Directions: According to the speech on child poverty below, what kind of household model was universal credit designed around?

Quoted passage START

Astonishingly, the poverty rate after housing costs for children in single-earner families with full-time work is now 44%. Given the changes to employment over this period, had the risk of poverty for working families remained where it was when Labour left office in 2010, we would now be looking at there being far fewer children in poverty. That is what I mean about a wasted opportunity. Just think: the historical record of Conservative-led Governments would be one of poverty reduction. Ministers would be able to proudly defend their record on child poverty. They would not need to switch poverty measures to confuse people. They would be quite happy to be judged on the headline relative poverty measure.
How did this all happen? Faced with employment trends that would have reduced poverty, we had policies that made working and out-of-work families poorer—specifically the benefit freeze, which permanently reduced the value of in-work and out-of-work support. Universal credit was designed around a single-earner household model, and it continues to provide poor rewards for second earners when they increase their hours and earnings. The Government’s response to the weak incentives in universal credit is the crude stick of in-work conditionality. It is virtually an admission that they do not expect second earners to be dramatically better off if they increase their earnings.
For too long, jobcentre policy has been concerned with getting people into any job without considering crucial aspects of job quality such as stability and predictability of earnings and progression. If we want work to be the main route to poverty reduction—and we do—for those who can work, it needs to be work where people can genuinely improve their incomes over time, rather than struggle with zero-hours contracts, unpredictable shift patterns and fluctuating earnings.
The lesson is that increasing parental employment is a necessary but not sufficient condition for reducing child poverty. If we want to reduce poverty, we need a genuinely supportive welfare state and a focus on job quality. These have been the missing ingredients in Government policy since 2010, leading to the squandering of opportunities for poverty reduction.

Quoted passage END
Collected data START

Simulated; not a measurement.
{"material": "AlN with Ga on 12.5% of the cation sites and Gd on 12.5% of the cation sites, stress-free", "wanted": "its permittivity, stiffness and piezoelectric constants", "series": ["AlN with 6 X on cation sites and 6 Gd on cation sites, in a cell of 48 formula units, stress-free: the element X changes", "AlN with 6 Ga on cation sites and 6 X on cation sites, in a cell of 48 formula units, stress-free: the element X changes", "AlN with n Ga on cation sites and n Gd on cation sites, in a cell of 48 formula units, stress-free: the number n changes"], "method": "Plane-wave PAW DFT in our DFT code, at 0 K, in a neutral periodic cell of 48 formula units, Al36Ga6Gd6N48, with a smooth cutoff centred at 570 eV (510 in HSE06). Structures were searched with the learned potential PET-MAD, and relaxed on the forces of r²SCAN+rVV10. The cations are in one fixed quasi-random arrangement. The cell's a and c are relaxed, and it keeps its hexagonal shape. The 4f shell of Gd is held in the core. Values in r²SCAN, PBEsol, LDA and HSE06 are each relaxed again in that functional, on its own lattice. Gaps are between the last filled and the first empty level on four k-points that include Γ, after a search for lower electronic states. Optical permittivities and Born charges are by perturbation theory, on k-points that our DFT code refines. The ions' harmonic response, the stiffness and the Berry phases are by finite differences on the k-point (¼, ¼, ¼), and in HSE06 on those four points.", "definitions": "Permittivities are relative and at fixed strain, stiffnesses are at fixed field, and piezoelectric constants are the proper ones. All are those of one domain, with no part from moving walls, hopping defects or a change of phase. Axis 3 is c, from a cation to the anion that it bonds along c, and the tensors are averaged about it. d33f = e33/C33 and e31f = e31 − e33·C13/C33 are a clamped film's, kt² = e33²/(e33² + ε₀·ε33·C33), and the sound speed is the longitudinal one at open circuit. The effective polar frequency is that at which one vibration with all the Born charges' strength would give the ions' part of the permittivity. The shifts are means along axis 3, for a field or a strain along it, and linearity is tested only there. Coordinations are Hoppe's effective ones.", "known_errors": ["Mean errors of r²SCAN+rVV10 against measurements at room temperature, with marks that were set beforehand: undoped wurtzites' stiffness, 5% on 15 values (mark 10%); undoped wurtzites' piezoelectric constants, 17% on 6 values (mark 20%); undoped wurtzites' static permittivity, 8% on 5 values (mark 15%); AlScN's stiffness, 5% on 14 values (mark 10%) and 8% on 6 changes with doping (mark 50%); AlScN's piezoelectric constants e, 10% on 11 values (mark 20%) and 22% on 2 changes with doping (mark 50%); AlScN's piezoelectric constants d, 13% on 7 values (mark 30%); d33 in wurtzite alloys other than AlScN, 57% on 4 values (mark 30%), which misses; their gain in d33, 37% on 6 changes with doping (mark 50%); AlN alloys' coupling, 36% on 7 values (mark 30%) and 65% on 2 changes with doping (mark 50%), which misses; AlN alloys' sound speed, 6% on 5 values (mark 7%) and 20% on 3 changes with doping (mark 50%); AlN alloys' static permittivity, 19% on 8 values (mark 20%); wurtzites' optical permittivity, 12% on 11 values (mark 10%) and 37% on 5 changes with doping (mark 50%), which misses.", "For AlN and its alloys alone, the sizes were off by these amounts: static permittivity −35 to +15% (9 values); constants e −13 to +24% (14 values); constants d −22 to +28% (9 values); coupling −4 to +94% (7 values); stiffness −16 to +14% (19 values); optical permittivity −6 to −3% (3 values).", "Most alloys' measured values are films' or resonators', and laboratories differ by up to about half, so that error may not all be the method's. Strained films, GaN's piezoelectric constants and hosts other than AlN, GaN and ZnO weren't checked against measurements.", "Against denser k-meshes, in three alloys, the semilocal permittivities, stiffnesses and e33 moved by 0.2% at most, and the shears' e by under 2%.", "In 8 polar cells VASP, along our DFT code's patterns of shifts, differed on average by 12.6% in the ions' part of ε33, 1.2% in e33 and 0.3% in C33.", "In 12 nitride alloys, the standard deviation between two or three quasi-random arrangements was 0 to 8% in e33, 1 to 12% in d33f and 0 to 5% in ε33.", "In 48 random cases, two searches for the structures ended over 2 meV per formula unit apart in 9 of 158 phases, so a lower form may remain."], "phases": {"wurtzite": {"static_permittivity_33": {"r²SCAN+rVV10": 10.93, "r²SCAN": 10.97, "PBEsol": 11.62, "LDA": 11.33, "HSE06": 10.86}, "static_permittivity_11": {"r²SCAN+rVV10": 9.28, "r²SCAN": 9.31, "PBEsol": 9.82, "LDA": 9.61, "HSE06": 9.14}, "optical_permittivity_33": {"r²SCAN+rVV10": 4.98, "r²SCAN": 4.96, "PBEsol": 5.44, "LDA": 5.34, "HSE06": 4.81}, "optical_permittivity_11": {"r²SCAN+rVV10": 4.86, "r²SCAN": 4.84, "PBEsol": 5.29, "LDA": 5.21, "HSE06": 4.69}, "e33_C_per_m2": {"r²SCAN+rVV10": 1.51, "r²SCAN": 1.46, "PBEsol": 1.58, "LDA": 1.64, "HSE06": 1.53}, "e31_C_per_m2": {"r²SCAN+rVV10": -0.61, "r²SCAN": -0.59, "PBEsol": -0.63, "LDA": -0.66, "HSE06": -0.61}, "e15_C_per_m2": {"r²SCAN+rVV10": -0.4, "r²SCAN": -0.38, "PBEsol": -0.41, "LDA": -0.44, "HSE06": -0.39}, "d33_pm_per_V": {"r²SCAN+rVV10": 7.2, "r²SCAN": 6.9, "PBEsol": 8.3, "LDA": 8.3, "HSE06": 7.3}, "d31_pm_per_V": {"r²SCAN+rVV10": -3.2, "r²SCAN": -3.0, "PBEsol": -3.7, "LDA": -3.7, "HSE06": -3.2}, "d15_pm_per_V": {"r²SCAN+rVV10": -4.4, "r²SCAN": -4.1, "PBEsol": -4.8, "LDA": -5.0, "HSE06": -4.2}, "d33f_pm_per_V": {"r²SCAN+rVV10": 4.83, "r²SCAN": 4.67, "PBEsol": 5.44, "LDA": 5.39, "HSE06": 4.93}, "e31f_C_per_m2": {"r²SCAN+rVV10": -1.17, "r²SCAN": -1.11, "PBEsol": -1.25, "LDA": -1.32, "HSE06": -1.18}, "thickness_coupling_kt2_percent": {"r²SCAN+rVV10": 7.0, "r²SCAN": 6.5, "PBEsol": 7.7, "LDA": 8.1, "HSE06": 7.3}, "C33_GPa": {"r²SCAN+rVV10": 313, "r²SCAN": 312, "PBEsol": 290, "LDA": 304, "HSE06": 310}, "C11_GPa": {"r²SCAN+rVV10": 322, "r²SCAN": 321, "PBEsol": 302, "LDA": 316, "HSE06": 322}, "C12_GPa": {"r²SCAN+rVV10": 135, "r²SCAN": 131, "PBEsol": 130, "LDA": 137, "HSE06": 133}, "C13_GPa": {"r²SCAN+rVV10": 116, "r²SCAN": 113, "PBEsol": 114, "LDA": 121, "HSE06": 116}, "C44_GPa": {"r²SCAN+rVV10": 92, "r²SCAN": 93, "PBEsol": 85, "LDA": 88, "HSE06": 94}, "sound_speed_along_c_km_per_s": {"r²SCAN+rVV10": 8.58, "r²SCAN": 8.56, "PBEsol": 8.3, "LDA": 8.41, "HSE06": 8.55}, "gap_eV": {"r²SCAN+rVV10": 3.53, "r²SCAN": 3.54, "PBEsol": 2.93, "LDA": 3.13, "HSE06": 4.29}, "lattice_constants_A": {"r²SCAN+rVV10": [3.203, 5.109], "r²SCAN": [3.208, 5.119], "PBEsol": [3.209, 5.113], "LDA": [3.183, 5.072], "HSE06": [3.207, 5.106]}, "what_explains_them_in_r²SCAN+rVV10": {"c_over_a": 1.595, "mean_u": 0.3827, "least_and_most_buckling_of_a_column_A": [0.43, 0.68], "volume_per_cation_site_A3": 22.7, "density_g_per_cm3": 4.58, "by_element": {"Al": {"coordination": 4.0, "bond_A": 1.904, "bader_charge_e": 2.49, "born_charge_11_33_e": [2.59, 2.72], "shift_against_N_pm_per_MV_per_cm": 0.24, "shift_against_N_pm_per_percent_of_strain": 0.81}, "Gd": {"coordination": 4.0, "bond_A": 2.215, "bader_charge_e": 1.85, "born_charge_11_33_e": [3.19, 3.29], "shift_against_N_pm_per_MV_per_cm": 0.36, "shift_against_N_pm_per_percent_of_strain": 2.49}, "Ga": {"coordination": 4.0, "bond_A": 1.968, "bader_charge_e": 1.63, "born_charge_11_33_e": [2.61, 2.82], "shift_against_N_pm_per_MV_per_cm": 0.28, "shift_against_N_pm_per_percent_of_strain": 0.89}, "N": {"coordination": 3.7, "bond_A": 1.922, "bader_charge_e": -2.3, "born_charge_11_33_e": [-2.67, -2.8]}}, "largest_shear_stress_that_the_held_shape_leaves_GPa": 0.5, "effective_polar_frequency_11_33_per_cm": [593, 537], "ions'_part_of_the_permittivity_33": {"linear": 5.95, "between fields of ±1 MV/cm": 5.94}, "with_the_ions_clamped": {"e33_C_per_m2": -0.58, "C33_GPa": 418}, "ions'_part_of_e33_C_per_m2": {"linear": 2.09, "between strains of ±0.5%": 2.09}}}}, "changes": {"from": "AlN, stress-free", "the wurtzite phase's static permittivity along c": {"r²SCAN+rVV10": 1.78, "r²SCAN": 1.8, "PBEsol": 1.83, "LDA": 1.8, "HSE06": 1.71, "methods_agree_on_the_sign": "yes"}, "the wurtzite phase's e33, in C/m²": {"r²SCAN+rVV10": 0.0, "r²SCAN": 0.0, "PBEsol": -0.01, "LDA": 0.0, "HSE06": 0.0, "methods_agree_on_the_sign": "too close to tell"}, "the wurtzite phase's d33 with its plane clamped, in pm/V": {"r²SCAN+rVV10": 0.91, "r²SCAN": 0.86, "PBEsol": 0.96, "LDA": 0.96, "HSE06": 0.91, "methods_agree_on_the_sign": "yes"}, "the wurtzite phase's thickness coupling kt², in %": {"r²SCAN+rVV10": 0.2, "r²SCAN": 0.1, "PBEsol": 0.1, "LDA": 0.2, "HSE06": 0.2, "methods_agree_on_the_sign": "too close to tell"}, "the wurtzite phase's C33, in GPa": {"r²SCAN+rVV10": -71, "r²SCAN": -72, "PBEsol": -64, "LDA": -67, "HSE06": -71, "methods_agree_on_the_sign": "yes"}}, "r²SCAN+rVV10_structure_of_the_wurtzite_phase": {"cell_A": [[9.61, 0.0, 0.0], [0.0, 11.096, 0.0], [0.0, 0.0, 10.218]], "fractional_positions": {"Al": "0.9988 0.0087 0.9977; 0.1596 0.2486 0.9995; 0.9986 0.1600 0.2486; 0.1652 0.4082 0.2400; 0.9942 0.0019 0.5007; 0.1546 0.2470 0.4966; 0.9991 0.1673 0.7494; 0.1609 0.4135 0.7571; 0.9988 0.4983 0.9927; 0.0061 0.6747 0.2569; 0.1644 0.9277 0.2591; 0.9941 0.4972 0.5057; 0.1626 0.7595 0.5069; 0.9918 0.6632 0.7435; 0.1631 0.9258 0.7454; 0.3284 0.1683 0.2586; 0.5041 0.4008 0.2541; 0.5081 0.2444 0.4954; 0.3350 0.4919 0.9963; 0.5028 0.7579 0.9911; 0.4991 0.9284 0.2503; 0.5010 0.7591 0.5149; 0.5011 0.9219 0.7499; 0.8379 0.2414 0.9933; 0.6727 0.1550 0.2600; 0.6716 0.9961 0.4997; 0.8340 0.2488 0.5071; 0.6744 0.1602 0.7421; 0.8351 0.4144 0.7517; 0.6643 0.5044 0.9894; 0.8329 0.7493 0.9917; 0.8429 0.9187 0.2467; 0.6714 0.4997 0.5146; 0.8329 0.7512 0.5080; 0.6686 0.6706 0.7516; 0.8353 0.9178 0.7490", "Gd": "0.1488 0.7550 0.9942; 0.5092 0.2460 0.0026; 0.3354 0.6633 0.2426; 0.3283 0.4941 0.5000; 0.8412 0.4119 0.2445; 0.6696 0.6738 0.2475", "Ga": "0.3290 0.0052 0.0010; 0.3335 0.0026 0.5006; 0.3285 0.1676 0.7444; 0.5029 0.4161 0.7499; 0.3336 0.6685 0.7575; 0.6747 0.9938 0.0000", "N": "0.0033 0.0021 0.1876; 0.1599 0.2436 0.1883; 0.9930 0.1636 0.4380; 0.1345 0.4042 0.4243; 0.9959 0.0039 0.6871; 0.1591 0.2536 0.6845; 0.0007 0.1694 0.9358; 0.1631 0.4132 0.9420; 0.0295 0.5205 0.1759; 0.1537 0.7698 0.2129; 0.9975 0.6654 0.4477; 0.1590 0.9236 0.4466; 0.0016 0.4976 0.6917; 0.1579 0.7554 0.7007; 0.9697 0.6494 0.9220; 0.1605 0.9420 0.9275; 0.3302 0.0068 0.1985; 0.5048 0.2345 0.2227; 0.3284 0.1746 0.4454; 0.5273 0.4070 0.4387; 0.3340 0.9975 0.6904; 0.5064 0.2456 0.6879; 0.3133 0.1676 0.9338; 0.5023 0.4321 0.9331; 0.3382 0.4627 0.1852; 0.4994 0.7806 0.1708; 0.3334 0.6911 0.4625; 0.5059 0.9193 0.4395; 0.3252 0.4972 0.7136; 0.5029 0.7557 0.7013; 0.3478 0.6590 0.9538; 0.4988 0.9221 0.9346; 0.6718 0.9961 0.1954; 0.8318 0.2230 0.1798; 0.6751 0.1603 0.4473; 0.8305 0.4161 0.4650; 0.6691 0.9957 0.6864; 0.8356 0.2497 0.6922; 0.6932 0.1514 0.9233; 0.8316 0.4103 0.9457; 0.6443 0.4881 0.1712; 0.8606 0.7611 0.1763; 0.6637 0.6676 0.4695; 0.8350 0.9125 0.4376; 0.6727 0.5037 0.7001; 0.8330 0.7538 0.6918; 0.6664 0.6725 0.9423; 0.8442 0.9126 0.9363"}}, "run_times": ["one phase's search with PET-MAD, and its r²SCAN+rVV10 relaxations in our DFT code, 2 runs (96 atoms): 189 to 233 s each on 8 vCPUs (Intel Xeon).", "r²SCAN+rVV10 relaxations and responses to fields and strains, for 1 phase, in our DFT code (96 atoms): 1,529 s on 16 vCPUs (AMD EPYC).", "the phases relaxed again in r²SCAN, in our DFT code, with steps from PET-MAD (96 atoms): 46 s on 8 vCPUs (AMD EPYC).", "r²SCAN relaxations and responses to fields and strains, for 1 phase, in our DFT code (96 atoms): 768 s on 16 vCPUs (Intel Xeon).", "the phases relaxed again in PBEsol, in our DFT code, with steps from PET-MAD (96 atoms): 42 s on 8 vCPUs (Intel Xeon).", "PBEsol relaxations and responses to fields and strains, for 1 phase, in our DFT code (96 atoms): 449 s on 16 vCPUs (AMD EPYC).", "the phases relaxed again in LDA, in our DFT code, with steps from PET-MAD (96 atoms): 40 s on 8 vCPUs (AMD EPYC).", "LDA relaxations and responses to fields and strains, for 1 phase, in our DFT code (96 atoms): 484 s on 16 vCPUs (Intel Xeon).", "HSE06 relaxations and responses to fields and strains, for 1 phase, in our DFT code (96 atoms): 4,490 s on 16 vCPUs (AMD EPYC)."]}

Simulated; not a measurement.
{"material": "amorphous Nb₆₉Ti₃₁ oxide", "family": "optical oxide films and glasses", "design": {"base": "Nb", "second": "Ti", "second_percent": 31, "third": null, "third_percent": 0, "fourth": null, "fourth_percent": 0}, "nominal_atomic_percent": {"Nb": 20.63, "O": 70.1, "Ti": 9.27}, "method": "One cell of this glass, which learned potentials quenched from the melt and DFT then relaxed. One cell's values scatter about the glass's. Springs kept the hot anions from pairing. So fast a quench leaves more disorder than a real glass has, and the composition may really crystallise or unmix. VASP then calculated the cells in r²SCAN+rVV10 at one k-point, without spin. A cell counts as relaxed if no force is over 0.15 eV/Å. A learned potential proposes how the ions follow a strain or a field, and directions in which it slides are pinned. That can leave one cell's modulus a fifth too high. The moduli are Voigt's averages, an upper bound. Neighbours are counted within 1.32 times the cation's usual distance to its three nearest anions, and their means are over the cations. The mean bond length averages each kind of bond's median. The formation energy is from the elements' crystals and molecules, whose runs had their own cutoff and k-meshes, with no correction. The electrons' responses are plain r²SCAN's. The spectrum is of independent electrons on a finer mesh, with the empty bands raised by HSE06's shift. Tauc's line is fitted where α is 30,000 to 200,000 per cm, and no gap is given where it ends well below the cells' lowest transitions. The index is at 633 nm, from ε∞ in a finite field, with that spectrum's dispersion.", "check_against_measurements": {"summary": "Against measurements on dense films and bulk glasses of oxides and oxynitrides, this method's mean error, and its root-mean-square error in a change, were: density 1% low and 5% (45 cases); Young's modulus 18% low and 21% (29 cases); index 1% high and 3% (34 cases); dielectric constant κ 3% low and 37% (76 cases); Tauc gap 13% low and 23% (31 cases, and 1 with no value). Over amorphous materials of all sorts, they were 1% high and 2% for 50 bond lengths, and 1% high and 13% for 53 coordination numbers. No formation energy or thermal conductivity was compared.", "properties": {"density": {"bar": "met", "least_change_taken_as_resolved": "12%"}, "Young's modulus": {"bar": "missed, with an error in a change of 21% (23% among films), against a bar of 11% and 64% for predicting no change", "least_change_taken_as_resolved": "26%"}, "refractive index": {"bar": "missed, with an error in a change of 4.1% among films, against a bar of 3.5% and 19% for predicting no change", "least_change_taken_as_resolved": "7%"}, "dielectric constant κ": {"bar": "missed, with an error in a change of 37% (45% among films), against a bar of 15% and 90% for predicting no change", "least_change_taken_as_resolved": "57%"}, "Tauc gap": {"bar": "missed, with an error in a change of 23%, against a bar of 9% and 39% for predicting no change", "least_change_taken_as_resolved": "26%"}, "mean bond length": {"bar": "missed, with an error in a change of 2.7% among films, against a bar of 2% and 22% for predicting no change", "least_change_taken_as_resolved": "4%"}, "mean coordination number": {"bar": "missed, with an error in a change of 13% (15% among films), against a bar of 10% and 69% for predicting no change", "least_change_taken_as_resolved": "17%"}}}, "atoms_in_the_cell": {"Nb": 20, "O": 68, "Ti": 9}, "density_g_per_cm3": 4.196, "youngs_modulus_gpa": 64.672, "mean_coordination": 5.379, "mean_bond_length_angstrom": 1.933, "formation_energy_ev_per_atom": -2.962, "bulk_modulus_gpa": 39.383, "shear_modulus_gpa": 26.369, "failures": [], "structure_from_the_learned_potential": {"cubic_cell_side_angstrom": 10.999, "positions_angstrom": {"Nb": [[1.772, 6.095, 10.197], [7.296, 4.865, 9.138], [6.401, 0.588, 1.459], [0.465, 3.798, 5.02], [7.138, 8.101, 0.225], [7.109, 5.917, 3.051], [5.579, 9.332, 8.162], [9.155, 1.846, 9.894], [1.817, 2.583, 8.594], [1.67, 6.549, 7.217], [4.327, 7.487, 2.652], [4.376, 2.658, 6.487], [8.218, 2.478, 3.488], [10.097, 9.817, 5.546], [10.734, 8.654, 0.389], [5.189, 6.095, 6.177], [5.8, 1.89, 9.333], [5.215, 3.542, 1.152], [2.212, 10.083, 7.177], [9.985, 6.938, 3.442]], "O": [[6.23, 7.561, 1.873], [5.892, 1.59, 7.194], [5.56, 0.094, 9.24], [4.109, 8.85, 3.815], [6.415, 2.655, 2.223], [7.486, 2.867, 8.769], [3.691, 8.259, 1.137], [0.922, 1.982, 5.305], [1.578, 4.557, 9.027], [4.133, 9.998, 7.095], [10.032, 9.01, 9.697], [6.469, 9.912, 0.704], [2.985, 6.237, 2.964], [2.753, 10.726, 0.204], [10.593, 8.132, 4.71], [9.768, 2.873, 4.415], [5.585, 5.212, 1.975], [7.124, 10.212, 7.432], [8.777, 8.4, 0.897], [9.071, 3.151, 1.812], [9.188, 0.444, 8.664], [1.68, 8.217, 6.506], [5.916, 3.93, 10.396], [2.851, 5.432, 0.47], [9.303, 8.789, 7.015], [0.237, 6.592, 8.413], [10.55, 1.431, 10.984], [10.988, 7.469, 1.96], [10.859, 2.864, 8.53], [1.487, 7.979, 10.806], [0.605, 4.301, 1.69], [5.234, 4.147, 5.818], [7.309, 8.767, 9.387], [4.711, 8.686, 9.741], [5.63, 6.499, 4.358], [0.364, 10.542, 6.627], [7.239, 6.315, 10.424], [9.255, 3.936, 10.303], [2.169, 9.474, 8.87], [2.102, 0.901, 7.825], [7.089, 2.015, 4.897], [1.95, 4.087, 4.025], [8.786, 5.812, 1.924], [5.934, 10.428, 5.034], [8.897, 5.234, 8.158], [10.536, 5.326, 4.047], [3.393, 6.087, 6.214], [1.607, 1.272, 2.379], [10.87, 5.702, 10.64], [4.928, 0.254, 2.631], [5.131, 1.666, 0.267], [7.556, 4.372, 3.838], [0.595, 4.99, 6.469], [7.621, 1.333, 10.831], [10.814, 10.675, 3.915], [3.496, 3.329, 1.854], [8.691, 0.021, 5.531], [4.184, 2.611, 8.671], [1.987, 2.145, 10.397], [8.157, 7.271, 3.92], [7.909, 0.718, 2.587], [6.109, 5.369, 7.87], [4.126, 1.526, 5.067], [2.838, 6.775, 8.741], [2.504, 10.585, 4.93], [0.278, 10.232, 0.981], [2.645, 3.304, 6.903], [5.631, 7.749, 7.049]], "Ti": [[2.292, 4.637, 2.249], [8.76, 9.624, 8.468], [4.349, 10.735, 4.266], [1.255, 0.667, 4.099], [9.887, 4.519, 1.075], [10.487, 4.782, 8.935], [6.966, 0.527, 5.974], [1.342, 0.878, 0.654], [3.093, 9.132, 10.547]]}}, "structure_relaxed_by_dft": {"cubic_cell_side_angstrom": 11.015, "positions_angstrom": {"Nb": [[1.786, 6.093, 10.231], [7.301, 4.865, 9.163], [6.415, 0.598, 1.461], [0.432, 3.795, 5.037], [7.114, 8.12, 0.204], [7.106, 5.933, 3.048], [5.589, 9.351, 8.189], [9.161, 1.859, 9.916], [1.81, 2.591, 8.597], [1.667, 6.548, 7.234], [4.331, 7.499, 2.662], [4.386, 2.657, 6.488], [8.215, 2.485, 3.499], [10.124, 9.849, 5.541], [10.747, 8.66, 0.365], [5.199, 6.104, 6.192], [5.79, 1.897, 9.344], [5.199, 3.535, 1.15], [2.244, 10.101, 7.167], [9.992, 6.947, 3.441]], "O": [[6.219, 7.548, 1.867], [5.9, 1.615, 7.224], [5.548, 0.088, 9.257], [4.143, 8.858, 3.839], [6.422, 2.656, 2.219], [7.497, 2.856, 8.789], [3.68, 8.27, 1.149], [0.936, 1.985, 5.299], [1.581, 4.554, 9.049], [4.17, 10.04, 7.069], [10.036, 9.032, 9.698], [6.486, 9.922, 0.727], [2.998, 6.237, 2.984], [2.759, 10.733, 0.208], [10.591, 8.152, 4.711], [9.761, 2.855, 4.46], [5.605, 5.193, 1.98], [7.122, 10.235, 7.441], [8.771, 8.381, 0.854], [9.099, 3.158, 1.843], [9.202, 0.478, 8.654], [1.695, 8.228, 6.536], [5.923, 3.936, 10.41], [2.882, 5.428, 0.477], [9.322, 8.837, 7.019], [0.247, 6.6, 8.439], [10.57, 1.454, 11.0], [10.973, 7.489, 1.948], [10.857, 2.868, 8.567], [1.494, 7.988, 10.806], [0.615, 4.324, 1.674], [5.222, 4.157, 5.819], [7.323, 8.802, 9.391], [4.758, 8.666, 9.788], [5.639, 6.503, 4.363], [0.384, 10.555, 6.63], [7.235, 6.321, 10.427], [9.248, 3.945, 10.329], [2.228, 9.495, 8.871], [2.122, 0.916, 7.813], [7.072, 2.044, 4.917], [1.928, 4.087, 4.041], [8.787, 5.81, 1.915], [5.993, 10.457, 5.027], [8.909, 5.232, 8.171], [10.557, 5.332, 4.047], [3.407, 6.094, 6.252], [1.607, 1.265, 2.365], [10.879, 5.718, 10.648], [4.939, 0.255, 2.641], [5.137, 1.673, 0.269], [7.568, 4.381, 3.826], [0.58, 4.976, 6.501], [7.641, 1.31, 10.862], [10.847, 10.695, 3.912], [3.495, 3.316, 1.888], [8.712, 0.038, 5.533], [4.181, 2.626, 8.693], [1.991, 2.144, 10.403], [8.165, 7.298, 3.9], [7.913, 0.715, 2.613], [6.12, 5.352, 7.877], [4.13, 1.532, 5.066], [2.835, 6.775, 8.775], [2.526, 10.593, 4.935], [0.264, 10.244, 0.96], [2.664, 3.333, 6.935], [5.625, 7.753, 7.088]], "Ti": [[2.295, 4.632, 2.282], [8.771, 9.676, 8.471], [4.395, 10.74, 4.277], [1.286, 0.662, 4.098], [9.896, 4.532, 1.075], [10.496, 4.793, 8.944], [6.997, 0.553, 5.987], [1.345, 0.875, 0.638], [3.119, 9.141, 10.563]]}}, "run_times": ["melt and quench on the learned potential PET-MAD-S 1.6 (with VASP's single points, to correct its pressure), 6 runs (97 atoms): 8,108 to 8,432 s each on 4 vCPUs (AMD EPYC).", "r²SCAN+rVV10 relaxation in VASP, 6 runs (97 atoms): 582 to 1,464 s each on 16 vCPUs (AMD EPYC, Intel Xeon).", "r²SCAN response to a field in VASP, 4 runs (97 atoms): 2,098 to 3,795 s each on 16 vCPUs (AMD EPYC, Intel Xeon).", "r²SCAN response to a field in VASP (again, by damped steps, as the Born charges had missed their sum rule), 3 runs (97 atoms): 5,636 to 6,547 s each on 16 vCPUs (AMD EPYC).", "r²SCAN+rVV10 force constants in VASP, 4 runs (97 atoms): 635 to 1,231 s each on 16 vCPUs (AMD EPYC, Intel Xeon).", "r²SCAN+rVV10 elastic constants in VASP, 6 runs (97 atoms): 940 to 1,715 s each on 16 vCPUs (AMD EPYC, Intel Xeon).", "HSE06 levels in VASP, 4 runs (97 atoms): 239 to 361 s each on 16 vCPUs (AMD EPYC).", "r²SCAN optical spectrum in VASP, 4 runs (97 atoms): 762 to 1,286 s each on 16 vCPUs (AMD EPYC)."]}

Collected data END

Result for this exercise: A single-earner household model.